ASSIGNMENT 1: According to the Alation setup text, users need admin rights to which table in order to perform QLI?
ASSIGNMENT 2: List every operation that, in the Alation setup text, the service account is set up to perform.

PASSAGE PROVIDED:
-- Opening Marker --

Execute the following command to restart the Java component:
alation_supervisor restart java:*
Restart Alation.
alation_action restart_alation
Service Account¶
Set up a service account to perform metadata extraction, profiling, and query log ingestion.
Query Log Ingestion¶
Users must have the admin rights to system.runtime.queries
table to perform QLI. This table has all the queries recorded and the admin user can ingest the queries into Alation from this table.
Limitation¶
Presto retains queries based on the query.min-expire-age
(default 15) and query.max-history
(default 100) configuration properties. Alation ingests only the queries that are retained by Presto at the time of QLI job execution.
Step 1: Add the Presto JDBC Driver to Alation¶
Perform the following steps to the Presto driver to the Alation instance:
Download the Presto JDBC driver.
Copy the driver .jar to a directory on the Alation host, for example, /tmp.
scp <path to the driver> <your_username@alation_host>:/tmp/
Use SSH to connect to the Alation server.
Go to the directory /opt/alation/alation-<version>/data1/site_data/custom_drivers/.

-- Closing Marker --

DATA SECTION:
-- Opening Marker --

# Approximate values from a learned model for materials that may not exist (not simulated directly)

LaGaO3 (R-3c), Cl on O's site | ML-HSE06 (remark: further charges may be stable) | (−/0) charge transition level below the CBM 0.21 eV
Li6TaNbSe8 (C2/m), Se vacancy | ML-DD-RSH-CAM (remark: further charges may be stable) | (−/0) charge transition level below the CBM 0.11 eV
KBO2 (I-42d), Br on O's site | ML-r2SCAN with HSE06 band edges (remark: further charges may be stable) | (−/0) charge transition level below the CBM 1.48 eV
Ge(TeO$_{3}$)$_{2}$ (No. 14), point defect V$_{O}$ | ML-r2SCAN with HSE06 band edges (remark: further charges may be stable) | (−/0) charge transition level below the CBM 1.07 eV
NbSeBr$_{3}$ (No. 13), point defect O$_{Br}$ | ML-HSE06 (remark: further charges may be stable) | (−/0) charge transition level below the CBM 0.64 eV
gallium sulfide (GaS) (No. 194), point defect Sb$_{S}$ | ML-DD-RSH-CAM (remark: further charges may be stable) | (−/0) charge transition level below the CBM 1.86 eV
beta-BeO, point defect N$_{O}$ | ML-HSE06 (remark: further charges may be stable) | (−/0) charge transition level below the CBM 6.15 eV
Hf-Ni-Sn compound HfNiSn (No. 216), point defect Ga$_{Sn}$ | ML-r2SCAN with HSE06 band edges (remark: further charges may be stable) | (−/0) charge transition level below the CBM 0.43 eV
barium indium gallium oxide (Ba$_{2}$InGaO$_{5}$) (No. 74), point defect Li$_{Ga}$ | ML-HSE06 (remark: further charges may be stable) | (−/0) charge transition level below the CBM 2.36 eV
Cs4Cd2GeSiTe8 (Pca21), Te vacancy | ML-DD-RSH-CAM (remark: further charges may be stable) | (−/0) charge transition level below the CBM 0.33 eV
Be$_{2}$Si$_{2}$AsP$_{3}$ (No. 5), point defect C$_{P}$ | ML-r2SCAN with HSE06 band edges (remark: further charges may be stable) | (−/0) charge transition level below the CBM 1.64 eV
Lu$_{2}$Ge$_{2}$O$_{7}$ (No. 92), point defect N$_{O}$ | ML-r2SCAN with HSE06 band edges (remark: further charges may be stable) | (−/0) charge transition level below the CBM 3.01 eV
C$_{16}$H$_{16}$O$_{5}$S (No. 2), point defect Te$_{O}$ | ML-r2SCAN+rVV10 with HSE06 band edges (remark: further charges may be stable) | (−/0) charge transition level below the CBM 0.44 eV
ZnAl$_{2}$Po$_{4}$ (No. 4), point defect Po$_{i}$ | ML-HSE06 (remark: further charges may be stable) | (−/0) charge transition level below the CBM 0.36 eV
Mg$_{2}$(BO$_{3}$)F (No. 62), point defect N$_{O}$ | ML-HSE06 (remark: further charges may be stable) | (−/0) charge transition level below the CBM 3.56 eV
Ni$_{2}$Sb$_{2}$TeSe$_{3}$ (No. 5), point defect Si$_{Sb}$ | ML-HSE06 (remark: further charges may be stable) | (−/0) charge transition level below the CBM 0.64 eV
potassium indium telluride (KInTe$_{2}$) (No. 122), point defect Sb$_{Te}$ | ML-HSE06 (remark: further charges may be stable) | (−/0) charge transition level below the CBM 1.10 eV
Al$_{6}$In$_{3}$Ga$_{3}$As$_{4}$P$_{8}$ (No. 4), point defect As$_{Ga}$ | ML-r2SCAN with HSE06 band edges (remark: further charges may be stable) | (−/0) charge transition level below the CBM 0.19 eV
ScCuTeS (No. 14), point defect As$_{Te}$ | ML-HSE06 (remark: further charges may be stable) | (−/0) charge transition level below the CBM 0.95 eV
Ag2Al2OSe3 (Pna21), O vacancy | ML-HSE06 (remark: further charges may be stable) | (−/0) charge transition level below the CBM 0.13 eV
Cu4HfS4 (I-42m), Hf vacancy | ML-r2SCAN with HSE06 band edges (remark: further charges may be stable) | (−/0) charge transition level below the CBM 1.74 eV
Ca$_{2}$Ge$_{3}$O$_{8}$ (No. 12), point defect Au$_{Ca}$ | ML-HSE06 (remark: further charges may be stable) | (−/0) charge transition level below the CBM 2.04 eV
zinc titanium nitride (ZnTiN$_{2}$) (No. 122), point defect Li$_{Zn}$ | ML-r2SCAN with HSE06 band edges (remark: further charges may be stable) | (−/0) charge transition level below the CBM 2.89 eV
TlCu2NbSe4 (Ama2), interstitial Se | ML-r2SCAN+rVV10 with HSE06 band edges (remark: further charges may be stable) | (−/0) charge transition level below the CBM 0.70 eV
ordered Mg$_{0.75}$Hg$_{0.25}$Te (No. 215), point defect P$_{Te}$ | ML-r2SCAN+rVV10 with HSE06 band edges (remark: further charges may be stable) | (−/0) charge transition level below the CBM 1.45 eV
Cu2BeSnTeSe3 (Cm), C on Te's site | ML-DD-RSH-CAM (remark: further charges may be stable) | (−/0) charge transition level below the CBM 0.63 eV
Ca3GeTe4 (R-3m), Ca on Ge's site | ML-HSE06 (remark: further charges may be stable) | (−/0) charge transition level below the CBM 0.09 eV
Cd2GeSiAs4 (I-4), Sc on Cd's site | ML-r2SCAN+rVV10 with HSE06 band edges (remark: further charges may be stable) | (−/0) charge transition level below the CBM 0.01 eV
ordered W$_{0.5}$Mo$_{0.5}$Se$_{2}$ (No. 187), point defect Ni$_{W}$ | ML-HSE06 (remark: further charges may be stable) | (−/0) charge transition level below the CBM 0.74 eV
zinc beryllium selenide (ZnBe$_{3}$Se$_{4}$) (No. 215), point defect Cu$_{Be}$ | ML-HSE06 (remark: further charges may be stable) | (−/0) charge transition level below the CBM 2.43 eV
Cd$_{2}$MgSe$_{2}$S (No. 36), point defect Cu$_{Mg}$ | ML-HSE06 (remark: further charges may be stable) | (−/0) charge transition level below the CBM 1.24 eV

-- Closing Marker --
-- Opening Marker --

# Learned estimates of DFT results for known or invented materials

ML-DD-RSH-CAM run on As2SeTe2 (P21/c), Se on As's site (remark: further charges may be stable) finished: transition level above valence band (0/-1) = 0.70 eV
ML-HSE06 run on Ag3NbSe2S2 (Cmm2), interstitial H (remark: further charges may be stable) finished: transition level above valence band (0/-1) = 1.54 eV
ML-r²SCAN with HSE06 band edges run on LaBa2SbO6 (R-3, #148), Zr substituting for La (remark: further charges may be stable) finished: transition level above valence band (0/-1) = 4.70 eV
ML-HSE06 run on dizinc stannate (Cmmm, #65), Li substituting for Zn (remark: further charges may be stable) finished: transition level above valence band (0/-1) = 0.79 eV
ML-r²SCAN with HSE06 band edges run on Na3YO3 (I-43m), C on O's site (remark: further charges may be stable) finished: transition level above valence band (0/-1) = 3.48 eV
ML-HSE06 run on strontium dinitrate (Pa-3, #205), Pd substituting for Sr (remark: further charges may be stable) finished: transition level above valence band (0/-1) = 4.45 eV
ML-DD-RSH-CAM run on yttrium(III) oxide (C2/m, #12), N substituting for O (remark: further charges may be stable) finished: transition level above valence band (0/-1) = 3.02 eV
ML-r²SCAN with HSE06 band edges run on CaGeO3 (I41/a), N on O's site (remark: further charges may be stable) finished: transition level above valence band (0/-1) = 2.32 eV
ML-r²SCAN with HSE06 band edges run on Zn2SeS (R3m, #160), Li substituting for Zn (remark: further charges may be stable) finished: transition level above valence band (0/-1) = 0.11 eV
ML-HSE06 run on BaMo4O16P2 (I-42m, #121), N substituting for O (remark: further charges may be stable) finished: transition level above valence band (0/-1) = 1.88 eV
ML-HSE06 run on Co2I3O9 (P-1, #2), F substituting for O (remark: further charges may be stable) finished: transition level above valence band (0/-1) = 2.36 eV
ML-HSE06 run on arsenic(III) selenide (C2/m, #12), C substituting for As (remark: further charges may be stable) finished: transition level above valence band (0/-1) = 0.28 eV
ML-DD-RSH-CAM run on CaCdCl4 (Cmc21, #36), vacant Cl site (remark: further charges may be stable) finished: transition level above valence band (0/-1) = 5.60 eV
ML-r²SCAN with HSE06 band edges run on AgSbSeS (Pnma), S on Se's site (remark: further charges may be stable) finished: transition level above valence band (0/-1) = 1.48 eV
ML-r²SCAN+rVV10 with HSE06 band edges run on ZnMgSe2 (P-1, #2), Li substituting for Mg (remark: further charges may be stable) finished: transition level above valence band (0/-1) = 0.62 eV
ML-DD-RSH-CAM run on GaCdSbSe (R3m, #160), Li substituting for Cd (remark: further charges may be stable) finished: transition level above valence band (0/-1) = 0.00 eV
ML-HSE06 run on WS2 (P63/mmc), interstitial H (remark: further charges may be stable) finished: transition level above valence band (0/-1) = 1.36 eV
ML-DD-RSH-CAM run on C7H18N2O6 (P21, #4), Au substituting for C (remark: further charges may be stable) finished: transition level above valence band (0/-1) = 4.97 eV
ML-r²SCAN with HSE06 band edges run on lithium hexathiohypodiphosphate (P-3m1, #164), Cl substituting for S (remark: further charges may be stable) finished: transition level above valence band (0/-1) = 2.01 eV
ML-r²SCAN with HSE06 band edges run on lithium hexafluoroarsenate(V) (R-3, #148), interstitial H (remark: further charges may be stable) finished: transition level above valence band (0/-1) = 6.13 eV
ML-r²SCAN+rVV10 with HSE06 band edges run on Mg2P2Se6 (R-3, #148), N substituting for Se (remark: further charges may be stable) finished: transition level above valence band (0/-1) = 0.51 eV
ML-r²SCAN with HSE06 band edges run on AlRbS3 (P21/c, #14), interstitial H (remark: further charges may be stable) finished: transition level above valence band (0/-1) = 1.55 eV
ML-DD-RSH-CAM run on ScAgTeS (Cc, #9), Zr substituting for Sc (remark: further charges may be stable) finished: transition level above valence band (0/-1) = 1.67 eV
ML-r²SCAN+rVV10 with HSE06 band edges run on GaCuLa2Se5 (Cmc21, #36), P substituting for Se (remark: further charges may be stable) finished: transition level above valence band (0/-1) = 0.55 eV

-- Closing Marker --

WRITTEN ANSWER 1: system.runtime.queries

WRITTEN ANSWER 2:
- Metadata extraction
- Profiling
- Query log ingestion